These facts have encouraged the reduction of other transport systems like private vehicles or buses and the improvement of urban mobility. This improvement can be corroborated by other studies like [44] in which Zaragoza was considered the city with the least traffic congestion of the 60 cities studied.

As a consequence, the impact of each commuter is now much lower with respect to the previous urban transport system. Moreover, as there are no direct emissions, the environmental air quality is now much better. In the presented case study with the implementation of tram line 1 in the City of Zaragoza the following main results have been achieved:

• Final energy saving of 189,661.64 MWh ± 9.5%. This figure is equivalent to the saving of 19.6 million litres of diesel fuel;

• Considering the final annual energy consumption of all tram infrastructures (vehicles, tram stops and garages) this figure is 9,068.02 MWh/year.

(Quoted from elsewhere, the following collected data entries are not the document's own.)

{"formula": "Nb2AuSn", "sg": "I4/mmm", "xc": "ML-r2SCAN meta-GGA", "minimum principal-axis bare plasma energy ħω_p,min [eV]": 4.0}
{"formula": "CaY6Se8", "sg": "Fm-3m", "xc": "ML-r2SCAN+rVV10", "minimum principal-axis bare plasma energy ħω_p,min [eV]": 4.0}
{"formula": "ScAuIn4", "sg": "Cmcm", "xc": "ML-r2SCAN meta-GGA", "minimum principal-axis bare plasma energy ħω_p,min [eV]": 3.4}
{"formula": "V4La3Se", "sg": "Cmmm", "xc": "ML-r2SCAN+rVV10", "minimum principal-axis bare plasma energy ħω_p,min [eV]": 1.6}
{"formula": "CaLaZn2", "sg": "I4/mmm", "xc": "ML-r2SCAN meta-GGA", "minimum principal-axis bare plasma energy ħω_p,min [eV]": 3.2}
{"formula": "La3NiAu3", "sg": "Imm2", "xc": "ML-r2SCAN meta-GGA", "minimum principal-axis bare plasma energy ħω_p,min [eV]": 3.0}
{"formula": "Mg4ZrAs12Pt7", "sg": "P6/mmm", "xc": "ML-r2SCAN meta-GGA", "minimum principal-axis bare plasma energy ħω_p,min [eV]": 2.0}
{"formula": "LaNiMn2", "sg": "Cmcm", "xc": "ML-r2SCAN meta-GGA", "minimum principal-axis bare plasma energy ħω_p,min [eV]": 2.0}
{"formula": "BaTi5N4", "sg": "C2/m", "xc": "ML-r2SCAN meta-GGA", "minimum principal-axis bare plasma energy ħω_p,min [eV]": 1.8}
{"formula": "Y4Au3In", "sg": "P4/mmm", "xc": "ML-r2SCAN meta-GGA", "minimum principal-axis bare plasma energy ħω_p,min [eV]": 4.0}
{"formula": "ZrPdIrAg", "sg": "Pmmm", "xc": "ML-r2SCAN meta-GGA", "minimum principal-axis bare plasma energy ħω_p,min [eV]": 2.7}
{"formula": "BaRu2As2", "sg": "I4/mmm", "xc": "ML-r2SCAN meta-GGA", "minimum principal-axis bare plasma energy ħω_p,min [eV]": 2.5}
{"formula": "Zr6IrPt", "sg": "I4/mmm", "xc": "ML-r2SCAN meta-GGA", "minimum principal-axis bare plasma energy ħω_p,min [eV]": 3.5}
{"formula": "ScCuAs2", "sg": "I4/mmm", "xc": "ML-r2SCAN meta-GGA", "minimum principal-axis bare plasma energy ħω_p,min [eV]": 1.5}
{"formula": "Rh2Ag5Zn4", "sg": "C2/m", "xc": "ML-r2SCAN meta-GGA", "minimum principal-axis bare plasma energy ħω_p,min [eV]": 4.4}
{"formula": "Ca3Ga8", "sg": "Immm", "xc": "ML-r2SCAN meta-GGA", "minimum principal-axis bare plasma energy ħω_p,min [eV]": 2.3}
{"formula": "Sr2Co2Te10PdAu4", "sg": "P-6m2", "xc": "ML-r2SCAN+rVV10", "minimum principal-axis bare plasma energy ħω_p,min [eV]": 1.3}
{"formula": "La2GaO2Cl", "sg": "I41/amd", "xc": "ML-r2SCAN meta-GGA", "minimum principal-axis bare plasma energy ħω_p,min [eV]": 0.1}
{"formula": "Y2Pt4GeSn3", "sg": "P-4m2", "xc": "ML-r2SCAN meta-GGA", "minimum principal-axis bare plasma energy ħω_p,min [eV]": 4.0}
{"formula": "Ca3NiP2PtAu4", "sg": "C2/m", "xc": "ML-r2SCAN meta-GGA", "minimum principal-axis bare plasma energy ħω_p,min [eV]": 1.9}
{"formula": "Hf4CuGe", "sg": "I422", "xc": "ML-r2SCAN meta-GGA", "minimum principal-axis bare plasma energy ħω_p,min [eV]": 2.8}
{"formula": "BaNi3", "sg": "R-3m", "xc": "ML-r2SCAN meta-GGA", "minimum principal-axis bare plasma energy ħω_p,min [eV]": 1.5}
{"formula": "Cr4InGaO2", "sg": "P-6m2", "xc": "ML-r2SCAN meta-GGA", "minimum principal-axis bare plasma energy ħω_p,min [eV]": 1.1}
{"formula": "YHf9Al2PdRu6Pt2", "sg": "P-3m1", "xc": "ML-r2SCAN meta-GGA", "minimum principal-axis bare plasma energy ħω_p,min [eV]": 2.3}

If this value is compared with the annual energy savings made by tram line 1, it can be said that for each unit of energy consumed by the tram, it saves 21 energy units;

• Avoided emissions of 49,027.48 ± 10% CO₂ tons. This is a reduction of 6% with respect to the total urban mobility emissions;

• Traffic reduction of 7.68% in the city as a whole and 39.74% in the city centre;

• A reduction in polluting gases such as NO_x, CO and PM₁₀ of 491.72; 293.21 and 16.82 ton/year respectively. This has contributed to reducing NOx, CO and PM10 emissions by 17.73; 8.83 and 49.11% respectively from 2009 values.